- Instructions for the task: Search the listing below for the line containing "WC => theoretical band gap 0.0 eV". From there through the line containing "C14H16N2S (space group", transcribe every line exactly, both ends included.

- Data listing:
━━━
First-principles data

| Compound | System | Functional | Remark | Adsorbate-induced vacuum level shift relative to the adsorbate-free surface [eV] |
|---|---|---|---|---|
| amorphous Al2O3 with 7.2 OH per nm² | intact adsorbed HfF4, coverage 0.90 per nm² | r2SCAN on r2SCAN+rVV10 geometries | one small patch, and a learned potential made the glass; the surface is metastable, as it has a lower form; a bond of the surface opens | 1.16 |
| hydroxylated m-HfO2(-111) slab with 2.3 singly coordinated and 2.3 bridge-bonded OH groups per nm² of surface | reacted HfCl4 (split into Cl3Hf (on Hf and O) and Cl (on Hf)), adsorbed at a surface density of 0.76 × 10¹⁴ per cm² | r2SCAN on r2SCAN+rVV10 geometries | other products may be lower | 0.90 |
| (101)-oriented α-cristobalite SiO2 with a single-silanol surface concentration of 4.9 × 10¹⁴ cm⁻² | adsorbed product of the step O-Si(nPr)Cl2* + H → O-Si(nPr)Cl* + HCl (earlier: Si(nPr)Cl3 binds at O-H and loses Cl as HCl), adsorbed at a surface density of 0.61 × 10¹⁴ per cm² | r2SCAN on r2SCAN+rVV10 geometries | the product may have lower forms | -0.13 |
| NH2/H-terminated Si(100)-(2×1) (one of each per dimer, all NH2 on the same side of the dimer row) | intact adsorbed SiHCl3, adsorbed at a surface density of 0.85 × 10¹⁴ per cm² | r2SCAN on r2SCAN+rVV10 geometries | - | 1.07 |
| NH2- and NH-covered beta-phase Si3N4(0001) (6.0 and 6.0 per nm², respectively) | adsorbed product of the step N-SiH3* + H → N-SiH2* + H2 (earlier: SiH3(NiPr2) binds at N-H and loses NiPr2 as HNiPr2), adsorbed at a surface density of 0.67 × 10¹⁴ per cm² | r2SCAN on r2SCAN+rVV10 geometries | the product may have lower forms | 0.36 |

DFT results

Q: What does DFT (r2SCAN) give for Er2OsAl3 (space group P63/mmc)?
A: The atomic volume is 18.6 Å³ per atom.

Task: estimate the DFT (r2SCAN) result for Y₂Te₄O₁₁ (space group C2/c, monoclinic).
Answer: atomic volume 14.6 Å³ per atom

Q: What does DFT (r2SCAN) give for Hf2N (space group P42/mnm)?
A: The atomic volume is 15.3 Å³ per atom.

Q: What does DFT (r2SCAN) give for Rh₂WTi₃ (space group P3̄m1, trigonal)?
A: The atomic volume is 14.9 Å³ per atom.

Task: estimate the HSEsol result for HgCd7Al8Sb8Te8 (space group P1).
Answer: atomic volume 31.0 Å³ per atom

Q: What does r²SCAN+rVV10 give for Pb₃BaO₄ (space group P3̄m1, trigonal)?
A: The atomic volume is 24.1 Å³ per atom.

Task: estimate the hybrid DFT (HSE06) result for Ta₃AgO₈ (space group Ibam, orthorhombic).
Answer: atomic volume 11.1 Å³ per atom

Q: What does r²SCAN+rVV10 give for Mn₂Y₂O₇ (space group Fd3̄m, cubic)?
A: The atomic volume is 10.9 Å³ per atom.
When Mn2Y2O7 (Fd-3m) is measured, the volume is 11.03 Å³/atom (diffraction).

Q: What does SOGGA give for the (010) surface of Cd5Se3Te2 (R3m) (4.4 Å thick film) (remark: doubtful: it includes the strain energy of another functional's geometry)?
A: The γ_surf is 0.25 J/m2.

Crystal  Symmetry  Case  Functional  Remark  Theoretical minimum vertical band gap [eV]
NS  P2₁/c  at 6 GPa  rVV10  doubtful: a label or description may not fit the structure that was computed  1.796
First-principles data

Hf$_{2}$O$_{6}$SnSr [P4/mmm] by HSE06@PBE => theoretical band gap 4.2 eV
CGe$_{3}$Si$_{3}$Sn [Cm], -2.25% biaxial strain in the (001) plane, other dimensions held by PBE => theoretical band gap 0.2 eV
ZnC6 [P6/mmm], on the lattice of AgC6 by r2SCAN+rVV10 => theoretical band gap 0.0 eV
Heusler Co$_{2}$MnSi [Fm-3m], on the lattice of MnCo2Ge by PBEsol => theoretical band gap 0.0 eV [expt.: unstrained Co2MnSi (full-Heusler, Fm-3m): band gap = 0 eV (metallic, no gap)]
AgO$_{2}$Sb [C2/m] by PBEsol => theoretical band gap 1.6 eV
HfO$_{8}$Si$_{2}$Sn [Immm] by rSCAN => theoretical band gap 3.0 eV
SnGe4Si [C2], +5.4% shear strain between [100] and [010] by mBJ => theoretical band gap 0.4 eV
HfO$_{8}$Zr$_{3}$ [P-4m2] by GW (G₀W₀@PBEsol) => theoretical band gap 5.7 eV
BrHgPSr [Pmm2] by HSEsol => theoretical band gap 1.3 eV
SnWO5 [I4mm], at 5 GPa by vdW-DF-cx => theoretical band gap 1.8 eV
Cl$_{6}$KLiW [F-43m] by WC => theoretical band gap 0.0 eV
AlN$_{3}$ScY [P3m1], +2.4% uniaxial strain along [1-100], other dimensions held by HSE06 => theoretical band gap 1.3 eV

Simulation summary

Cs3As2Br9 (space group P-3m1) by r2SCAN + spin-orbit coupling → valence spin splitting 0.00 meV, valence spin splitting coefficient α 0.00 eV Å, conduction spin splitting 0.00 meV, conduction spin splitting coefficient α 0.00 eV Å
Cr2InTlO8 (space group P-3m1, no. 164) by r2SCAN + spin-orbit coupling → valence spin splitting 0.00 meV, valence spin splitting coefficient α 0.00 eV Å, conduction spin splitting 0.00 meV, conduction spin splitting coefficient α 0.00 eV Å
BiK (space group P21/c, no. 14) by r2SCAN + spin-orbit coupling → valence spin splitting 0.00 meV, valence spin splitting coefficient α 0.00 eV Å, conduction spin splitting 0.00 meV, conduction spin splitting coefficient α 0.00 eV Å
CaYPS (space group R3m) by r2SCAN + spin-orbit coupling → valence spin splitting 0.00 meV, conduction spin splitting 0.00 meV, conduction spin splitting coefficient α 0.06 eV Å
CaSO4 (space group P6222) by r2SCAN + spin-orbit coupling → valence spin splitting 0.00 meV, conduction spin splitting 0.00 meV
C14H16N2S (space group P-1, no. 2) by r2SCAN + spin-orbit coupling → valence spin splitting 0.00 meV, valence spin splitting coefficient α 0.00 eV Å, conduction spin splitting 0.00 meV, conduction spin splitting coefficient α 0.00 eV Å
BiAg2YS4 (space group P2/m, no. 10) by r2SCAN + spin-orbit coupling → valence spin splitting 0.00 meV, valence spin splitting coefficient α 0.00 eV Å, conduction spin splitting 0.00 meV, conduction spin splitting coefficient α 0.00 eV Å
MoO2(OH)2·H2O (space group Pc, no. 7) by r2SCAN + spin-orbit coupling → valence spin splitting 2 meV, conduction spin splitting 53 meV, conduction spin splitting coefficient α 0.23 eV Å
In7S10 (space group R32, no. 155) by r2SCAN + spin-orbit coupling → valence spin splitting 0.00 meV, conduction spin splitting 0.00 meV
Ce2TlCs3Te6 (space group C2/m, no. 12) by r2SCAN + spin-orbit coupling → valence spin splitting 0.00 meV, valence spin splitting coefficient α 0.00 eV Å, conduction spin splitting 0.00 meV, conduction spin splitting coefficient α 0.00 eV Å
Al2Ag2Te3S (space group C2, no. 5) by r2SCAN + spin-orbit coupling → valence spin splitting 13 meV, valence spin splitting coefficient α 0.36 eV Å, conduction spin splitting 0.00 meV, conduction spin splitting coefficient α 0.13 eV Å
TlKS4 (space group P1, no. 1) by r2SCAN + spin-orbit coupling → valence spin splitting 13 meV, valence spin splitting coefficient α 0.43 eV Å, conduction spin splitting 52 meV, conduction spin splitting coefficient α 0.86 eV Å
CdSbS2Br (space group C2/m) by r2SCAN + spin-orbit coupling → valence spin splitting 0.00 meV, valence spin splitting coefficient α 0.00 eV Å, conduction spin splitting 0.00 meV, conduction spin splitting coefficient α 0.00 eV Å
Sr2PbTe3 (space group Immm) by r2SCAN + spin-orbit coupling → valence spin splitting 0.00 meV, valence spin splitting coefficient α 0.00 eV Å, conduction spin splitting 0.00 meV, conduction spin splitting coefficient α 0.00 eV Å
BiAgRbF5 (space group C2/c, no. 15) by r2SCAN + spin-orbit coupling → valence spin splitting 0.00 meV, valence spin splitting coefficient α 0.00 eV Å, conduction spin splitting 0.00 meV, conduction spin splitting coefficient α 0.00 eV Å
Sn2NaIBr4 (space group C2/m, no. 12) by r2SCAN + spin-orbit coupling → valence spin splitting 0.00 meV, valence spin splitting coefficient α 0.00 eV Å, conduction spin splitting 0.00 meV, conduction spin splitting coefficient α 0.00 eV Å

DFT results

compound, symmetry, system, functional, result, measured
TaNb2Au6, R-3m, -, HSE06, volume 17.1 Å³ per atom, -
AuPd2, I4/mmm, -, PBEsol, volume 15.3 Å³ per atom, -
Cs2LiInCl6, P-3m1, -, r2SCAN+D3(BJ)-ATM, volume 28.3 Å³ per atom, Cs2LiInCl6 (R-3m): volume 28.02 Å³/atom (diffraction)
Ga2AlN2As, P3m1, -, vdW-DF-cx, energy of formation -0.42 eV per atom, -
YScGe2O7, C2, -, SevenNet-l3i5 (machine-learned potential), volume 13.5 Å³ per atom, -
Cd3HgZn2Te6, P3m1, -, r2SCAN, hole mass (harmonic mean over directions) 0.203 m_e, -
Sr2PtO4, Cmmm, -, r2SCAN, density 6.128 g/cm³; mean distance to the nearest neighbour 2.193 Å; lattice constant a 7.358 Å; lattice constant b 9.628 Å; lattice constant c 3.323 Å; mean distance from Sr to its 6 nearest neighbours 2.493 Å, -
ZrS2, R-3m, "+1% biaxial strain in the (0001) plane, other dimensions held", HSE06+D3(BJ), "computed smallest direct gap 2.148 eV; energy relative to the unstrained cell 2.386 meV/atom; mean in-plane stress, positive in tension 1.738 GPa", -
━━━
- Result of the task:
Cl$_{6}$KLiW [F-43m] by WC => theoretical band gap 0.0 eV
AlN$_{3}$ScY [P3m1], +2.4% uniaxial strain along [1-100], other dimensions held by HSE06 => theoretical band gap 1.3 eV

Simulation summary

Cs3As2Br9 (space group P-3m1) by r2SCAN + spin-orbit coupling → valence spin splitting 0.00 meV, valence spin splitting coefficient α 0.00 eV Å, conduction spin splitting 0.00 meV, conduction spin splitting coefficient α 0.00 eV Å
Cr2InTlO8 (space group P-3m1, no. 164) by r2SCAN + spin-orbit coupling → valence spin splitting 0.00 meV, valence spin splitting coefficient α 0.00 eV Å, conduction spin splitting 0.00 meV, conduction spin splitting coefficient α 0.00 eV Å
BiK (space group P21/c, no. 14) by r2SCAN + spin-orbit coupling → valence spin splitting 0.00 meV, valence spin splitting coefficient α 0.00 eV Å, conduction spin splitting 0.00 meV, conduction spin splitting coefficient α 0.00 eV Å
CaYPS (space group R3m) by r2SCAN + spin-orbit coupling → valence spin splitting 0.00 meV, conduction spin splitting 0.00 meV, conduction spin splitting coefficient α 0.06 eV Å
CaSO4 (space group P6222) by r2SCAN + spin-orbit coupling → valence spin splitting 0.00 meV, conduction spin splitting 0.00 meV
C14H16N2S (space group P-1, no. 2) by r2SCAN + spin-orbit coupling → valence spin splitting 0.00 meV, valence spin splitting coefficient α 0.00 eV Å, conduction spin splitting 0.00 meV, conduction spin splitting coefficient α 0.00 eV Å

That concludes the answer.